* [REQUIREMENT]: According to the text on IK Multimedia's speakers, which users is the new iLoud Precision range aimed at?

* [EXCERPTED TEXT]:
IK Multimedia has certainly made its mark in the world of computer music making, with great software, interfaces, and hard and soft instruments. The company has even done great speakers, with its iLoud MTM and Micro monitors delivering much more clout than their size and price suggest.
But this small size sums up IK’s ambitions thus far. Everything has been aimed at the consumer end of the market, albeit often with professional specifications. Not so these latest speakers. The new iLoud Precision range is aimed at project/pro musicians with great specs and a price to match.
Your studio monitors – while not as exciting as your plugin synths, keyboards and even the computer you use – are the most important item in your production armoury. Being able to hear mistakes in your mixing – which good monitors will reveal – means you can sort them out.

* [INFORMATION SHOWN]:
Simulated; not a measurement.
{"material": "amorphous SiO₂/largely crystalline HfO₂ with an oxide layer of 75% Be and 25% Ta", "family": "dipole layers between amorphous silica and largely crystalline hafnia", "design": {"dopant": "Be", "codopant": "Ta", "share": 25}, "added_cations_1e14_per_cm2": {"Be": 5.44, "Ta": 1.81}, "method": "Learned potentials made this structure. NEP89 quenched the two films, and PET-MAD relaxed them, and then, with every mass set to 25 u, melted the middle of the stack at 5000 K, held it at 3200 K for 4.5 ps, cooled it to 1400 K in 9 ps and then to 100 K, and relaxed it. r²SCAN at 500 eV (PAW, Γ point, dipole correction) then relaxed it for up to 12 steps, towards 0.12 eV/Å. Atoms tagged 0 stayed where the potentials put them, and those tagged 2 moved as one body. The undoped stacks' and crystalline oxides' values were calculated beforehand in the DFT code, with the same PAW files. A threshold shift is the vacuum step of a blank, which is the same stack with a layer of HfO₂, less this stack's.", "check_against_measurements": "This method missed its check: for six elements, differences between mean shifts were 0.32 V off, where 0.25 was allowed and predicting no change gives 0.44. That supports a large change's direction, and not its size. The other quantities are unchecked. No measured shift was compared for Be.", "limits": "There is no silicon channel, gate metal or fixed charge, and the layer was put at the interface by hand. The potentials have no explicit long-range electrostatics. PET-MAD's energies favour large dipoles more than r²SCAN's do, so it probably exaggerates differences between layers. The slab's free faces can set its gap. The melt's height is fixed by an assumed volume for each oxide, which the added thickness mostly repeats.", "note": "This is one small glass. Its step scatters from glass to glass by 0.6 to 1.2 V, depending on the layer, so only the mean of many is a prediction. A state's shares are as the DFT code divides it among the atoms, and another division would give other shares.", "zero_of_the_shifts": "The blank only adds HfO₂ to HfO₂, which should shift nothing, yet its vacuum step lies 0.26 ± 0.05 V from that of the stack with no layer, for an unknown cause. So the zero of these shifts is unsure by about that much, and those from the blank were mostly more negative than the measured ones.", "threshold_shift_of_all_cells_V": {"mean": 0.172, "standard_error": 0.075, "cells": 128, "mean_from_the_stack_with_no_layer": 0.437}, "r2SCAN": {"vacuum_step_hafnia_less_silica_eV": -3.037, "slab_gap_eV": 2.568, "highest_filled_state_shares": {"O": 0.94, "Si": 0.04, "Hf": 0.0, "Be": 0.02, "Ta": 0.0}, "lowest_empty_state_shares": {"O": 0.43, "Si": 0.01, "Hf": 0.53, "Be": 0.02, "Ta": 0.01}, "threshold_shift_V": 1.748, "largest_force_left_eV_per_angstrom": 0.099, "dopants": {"Be": {"effective_coordination_number": 3.08, "oxygen_bond_angstrom": 1.568, "share_of_its_oxygens_on_Si": 0.53, "share_of_its_oxygens_on_Hf": 0.4}, "Ta": {"effective_coordination_number": 4.84, "oxygen_bond_angstrom": 1.932, "share_of_its_oxygens_on_Si": 0.45, "share_of_its_oxygens_on_Hf": 0.45}}, "Si_O_Si_bridges": 39, "oxygens_on_one_Si": 18, "O_O_bonds": 0}, "structure_from_the_learned_potentials": {"cell_angstrom": [10.5, 10.5, 28.0], "elements": "O O O Si O Si Si Si Si O O O Si O O Si O O Si O Si O O Si O Si O Si O Si O O O O O Si O O Si O Si O O O O O O Si O O O O O O O Si O Si Si Si Si O Si O O O O O Si O O O O Hf O Hf Hf O O O O O O O O O Hf Hf O O O Hf O Hf O O O O Hf O Hf O O O Hf O Hf Hf O O O O Hf Hf Hf O Hf Hf O Hf O O O Hf Hf Hf O O O Hf O Hf O O O O O O O O Hf O O O O O O O O O O O Be Ta Be Be Be Be Ta O O Be O", "tags": "1010011110010111110000110000100011111101010100100001000111101011010101002212212212222111212111222221221121112122122111121111221212211121211112221111111111111111111", "positions_angstrom": [[2.634, 5.352, 10.16], [8.64, 5.703, 7.461], [2.228, 9.772, 9.005], [5.654, 4.928, 6.651], [6.681, 10.021, 8.76], [5.923, 0.922, 9.022], [1.192, 5.563, 13.493], [1.402, 8.083, 15.139], [1.541, 4.749, 9.18], [6.353, 4.644, 8.098], [8.553, 8.902, 7.343], [9.65, 1.455, 10.986], [1.719, 0.686, 8.442], [7.64, 1.591, 12.65], [7.787, 5.964, 12.23], [9.219, 7.764, 16.677], [4.482, 0.68, 9.72], [0.456, 9.794, 11.958], [2.967, 1.622, 5.873], [2.766, 3.223, 5.562], [8.082, 9.222, 8.84], [2.188, 3.916, 7.931], [7.308, 7.961, 9.68], [0.51, 2.379, 10.742], [8.873, 7.211, 5.314], [7.969, 4.474, 8.308], [9.904, 9.843, 5.302], [2.728, 4.519, 6.515], [9.05, 3.842, 12.238], [0.227, 0.651, 5.843], [0.451, 7.987, 6.683], [4.494, 1.259, 5.379], [6.491, 3.762, 11.722], [9.29, 9.72, 9.717], [8.245, 4.62, 9.875], [2.977, 8.36, 9.233], [1.48, 1.499, 9.803], [5.6, 7.1, 11.506], [8.563, 2.838, 5.92], [3.11, 10.141, 11.795], [8.208, 5.837, 5.89], [6.791, 1.8, 10.083], [2.876, 1.287, 7.467], [5.06, 1.498, 12.11], [8.455, 3.114, 7.534], [5.592, 3.574, 5.786], [10.389, 5.159, 14.399], [9.53, 8.482, 6.129], [0.432, 0.506, 7.458], [6.58, 5.996, 5.843], [1.726, 0.815, 5.181], [2.207, 7.934, 10.642], [4.114, 5.325, 6.777], [0.811, 6.047, 8.47], [7.326, 1.817, 5.504], [6.597, 6.894, 12.743], [5.75, 9.622, 11.309], [4.498, 0.188, 11.298], [5.859, 8.269, 10.386], [1.43, 6.865, 7.218], [6.469, 2.137, 11.648], [1.761, 5.754, 6.066], [7.867, 4.582, 11.438], [0.449, 3.786, 9.946], [8.563, 4.352, 5.234], [10.316, 7.946, 15.523], [5.712, 1.647, 7.618], [4.574, 8.272, 9.402], [5.797, 2.002, 6.047], [7.324, 8.175, 13.431], [2.737, 7.598, 7.848], [9.898, 2.016, 5.539], [8.206, 3.116, 21.006], [9.679, 10.115, 22.391], [9.874, 8.093, 18.159], [9.681, 3.115, 22.391], [1.842, 8.365, 21.287], [1.829, 8.776, 19.063], [0.475, 4.863, 22.758], [2.955, 6.615, 21.003], [5.856, 6.702, 16.537], [5.676, 6.617, 20.809], [8.534, 1.366, 22.819], [3.283, 4.865, 22.817], [8.204, 6.618, 21.007], [10.105, 2.711, 17.042], [0.829, 3.172, 18.563], [0.302, 10.116, 18.629], [0.474, 8.366, 22.761], [3.966, 7.221, 18.364], [5.675, 10.116, 20.81], [3.334, 9.042, 17.739], [1.709, 5.027, 19.193], [10.443, 6.157, 18.787], [0.428, 3.114, 20.803], [5.723, 1.365, 22.766], [2.957, 3.116, 21.002], [8.534, 8.368, 22.819], [4.429, 3.114, 22.393], [1.381, 1.315, 19.116], [7.092, 1.367, 21.295], [3.282, 1.366, 22.816], [2.402, 7.829, 16.428], [8.742, 6.199, 16.791], [7.094, 4.866, 21.293], [5.239, 9.765, 17.603], [2.933, 5.598, 17.436], [7.074, 10.191, 18.311], [0.426, 10.114, 20.804], [2.286, 3.542, 17.098], [0.426, 6.616, 20.804], [8.535, 4.868, 22.818], [5.042, 0.785, 15.977], [7.09, 8.367, 21.296], [1.844, 4.864, 21.287], [6.819, 1.463, 19.21], [9.717, 4.547, 16.061], [9.223, 1.096, 16.086], [4.477, 4.804, 18.517], [4.426, 10.115, 22.394], [0.802, 5.664, 16.993], [0.925, 5.935, 12.001], [7.182, 0.779, 16.398], [5.864, 6.55, 18.607], [1.843, 1.366, 21.287], [9.68, 6.616, 22.39], [6.965, 8.254, 19.124], [5.724, 4.865, 22.763], [9.005, 0.303, 18.178], [4.427, 6.614, 22.393], [5.678, 3.115, 20.809], [6.44, 8.222, 15.165], [6.946, 4.877, 19.094], [1.51, 9.58, 14.503], [3.282, 8.365, 22.815], [9.662, 4.444, 18.771], [0.474, 1.366, 22.758], [4.894, 2.207, 17.406], [0.48, 0.044, 16.677], [3.902, 5.049, 15.781], [5.739, 3.224, 18.769], [2.954, 10.116, 21.003], [8.203, 10.116, 21.006], [5.722, 8.365, 22.768], [7.962, 8.753, 16.448], [1.844, 6.913, 14.159], [5.214, 9.617, 14.86], [3.101, 0.096, 16.471], [9.774, 0.504, 14.146], [4.382, 2.268, 14.775], [5.74, 6.417, 14.088], [1.653, 1.815, 15.08], [5.136, 5.851, 15.389], [9.417, 2.187, 13.026], [1.884, 9.318, 11.461], [9.917, 10.368, 10.895], [1.965, 6.416, 11.006], [1.738, 0.325, 15.652], [2.848, 3.2, 15.189], [2.244, 4.337, 13.826], [0.762, 2.476, 12.369], [0.412, 10.101, 13.46], [8.984, 2.868, 14.892]]}, "structure_after_r2SCAN": {"cell_angstrom": [10.5, 10.5, 28.0], "elements": "O O O Si O Si Si Si Si O O O Si O O Si O O Si O Si O O Si O Si O Si O Si O O O O O Si O O Si O Si O O O O O O Si O O O O O O O Si O Si Si Si Si O Si O O O O O Si O O O O Hf O Hf Hf O O O O O O O O O Hf Hf O O O Hf O Hf O O O O Hf O Hf O O O Hf O Hf Hf O O O O Hf Hf Hf O Hf Hf O Hf O O O Hf Hf Hf O O O Hf O Hf O O O O O O O O Hf O O O O O O O O O O O Be Ta Be Be Be Be Ta O O Be O", "tags": "1010011110010111110000110000100011111101010100100001000111101011010101002212212212222111212111222221221121112122122111121111221212211121211112221111111111111111111", "positions_angstrom": [[2.703, 5.39, 10.107], [8.64, 5.703, 7.461], [2.243, 9.787, 9.028], [5.654, 4.928, 6.651], [6.681, 10.021, 8.76], [5.964, 0.95, 9.026], [1.578, 5.707, 13.495], [1.838, 8.278, 15.054], [1.582, 4.775, 9.17], [6.353, 4.644, 8.098], [8.553, 8.902, 7.343], [9.734, 1.506, 11.052], [1.719, 0.686, 8.442], [7.778, 1.663, 12.716], [7.934, 6.056, 12.072], [9.7, 7.995, 16.655], [4.53, 0.745, 9.751], [0.563, 9.853, 11.955], [2.967, 1.622, 5.873], [2.766, 3.223, 5.562], [8.082, 9.222, 8.84], [2.188, 3.916, 7.931], [7.325, 7.957, 9.661], [0.592, 2.419, 10.748], [8.873, 7.211, 5.314], [7.969, 4.474, 8.308], [9.904, 9.843, 5.302], [2.728, 4.519, 6.515], [9.161, 3.941, 12.291], [0.227, 0.651, 5.843], [0.451, 7.987, 6.683], [4.494, 1.259, 5.379], [6.613, 3.775, 11.752], [9.26, 9.758, 9.758], [8.317, 4.553, 9.861], [3.007, 8.378, 9.209], [1.504, 1.507, 9.801], [5.676, 7.165, 11.522], [8.563, 2.838, 5.92], [3.189, 10.184, 11.813], [8.208, 5.837, 5.89], [6.87, 1.786, 10.106], [2.876, 1.287, 7.467], [5.191, 1.499, 12.158], [8.455, 3.114, 7.534], [5.592, 3.574, 5.786], [10.85, 5.26, 14.483], [9.53, 8.482, 6.129], [0.432, 0.506, 7.458], [6.58, 5.996, 5.843], [1.726, 0.815, 5.181], [2.282, 7.964, 10.639], [4.114, 5.325, 6.777], [0.811, 6.047, 8.47], [7.326, 1.817, 5.504], [6.819, 7.034, 12.634], [5.807, 9.649, 11.291], [4.575, 0.232, 11.311], [5.886, 8.305, 10.357], [1.43, 6.865, 7.218], [6.592, 2.146, 11.676], [1.761, 5.754, 6.066], [7.971, 4.606, 11.421], [0.511, 3.83, 9.981], [8.563, 4.352, 5.234], [10.768, 8.106, 15.473], [5.712, 1.647, 7.618], [4.602, 8.304, 9.382], [5.797, 2.002, 6.047], [7.61, 8.336, 13.214], [2.737, 7.598, 7.848], [9.898, 2.016, 5.539], [8.713, 3.402, 20.975], [10.186, 10.401, 22.36], [10.384, 8.343, 18.116], [10.188, 3.401, 22.36], [2.349, 8.651, 21.257], [2.334, 9.045, 19.029], [0.982, 5.149, 22.728], [3.462, 6.901, 20.972], [6.373, 6.909, 16.498], [6.183, 6.903, 20.778], [9.041, 1.652, 22.788], [3.79, 5.151, 22.786], [8.711, 6.904, 20.976], [10.616, 2.901, 17.038], [1.346, 3.419, 18.52], [0.781, 10.371, 18.603], [0.982, 8.652, 22.731], [4.458, 7.49, 18.264], [6.182, 10.402, 20.779], [3.779, 9.292, 17.642], [2.193, 5.296, 19.174], [10.907, 6.394, 18.753], [0.936, 3.4, 20.772], [6.23, 1.651, 22.735], [3.464, 3.402, 20.972], [9.042, 8.654, 22.789], [4.936, 3.4, 22.362], [1.88, 1.577, 19.096], [7.6, 1.653, 21.264], [3.789, 1.652, 22.785], [2.849, 8.052, 16.337], [9.221, 6.435, 16.842], [7.601, 5.152, 21.262], [5.611, 10.141, 17.711], [3.394, 5.849, 17.4], [7.49, 10.485, 18.314], [0.933, 10.4, 20.773], [2.789, 3.771, 17.076], [0.934, 6.902, 20.773], [9.043, 5.154, 22.788], [5.497, 1.028, 15.952], [7.598, 8.653, 21.265], [2.351, 5.15, 21.257], [7.33, 1.772, 19.198], [10.107, 4.706, 16.116], [9.665, 1.283, 16.112], [4.953, 5.086, 18.523], [4.933, 10.401, 22.363], [1.268, 5.859, 16.984], [1.111, 5.998, 12.042], [7.625, 0.986, 16.433], [6.346, 6.818, 18.561], [2.35, 1.652, 21.256], [10.187, 6.902, 22.36], [7.438, 8.522, 19.086], [6.231, 5.151, 22.732], [9.466, 0.499, 18.186], [4.934, 6.9, 22.362], [6.186, 3.401, 20.778], [6.97, 8.38, 15.055], [7.44, 5.152, 19.056], [1.875, 9.788, 14.433], [3.789, 8.651, 22.784], [10.139, 4.669, 18.71], [0.982, 1.652, 22.728], [5.425, 2.495, 17.346], [0.972, 0.261, 16.664], [4.343, 5.29, 15.759], [6.218, 3.511, 18.736], [3.461, 10.402, 20.973], [8.71, 10.402, 20.976], [6.23, 8.651, 22.738], [8.456, 8.976, 16.351], [2.243, 7.098, 14.064], [5.724, 9.771, 14.97], [3.564, 0.322, 16.344], [10.084, 0.647, 14.192], [4.832, 2.498, 14.746], [6.139, 6.586, 14.075], [2.091, 2.044, 15.044], [5.582, 6.083, 15.392], [9.564, 2.293, 13.047], [1.976, 9.36, 11.423], [9.958, 10.393, 10.912], [2.073, 6.45, 10.972], [2.175, 0.54, 15.566], [3.29, 3.42, 15.148], [2.702, 4.532, 13.758], [0.892, 2.554, 12.366], [0.69, 10.255, 13.433], [9.293, 3.025, 14.964]]}, "run_times": ["melt and quench of 2 cells with the learned potential PET-MAD, 64 runs (163 atoms): 3,108 to 7,064 s each on 4 vCPUs (AMD EPYC).", "r²SCAN relaxation, 128 runs (163 atoms): 104 to 1,560 s each on 16 vCPUs (AMD EPYC, Intel Xeon).", "HSE06 single point, 4 runs (163 atoms): 369 to 661 s each on 16 vCPUs (AMD EPYC, Intel Xeon)."]}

* [SOLUTION FOR THIS PROBLEM]: Project/pro musicians.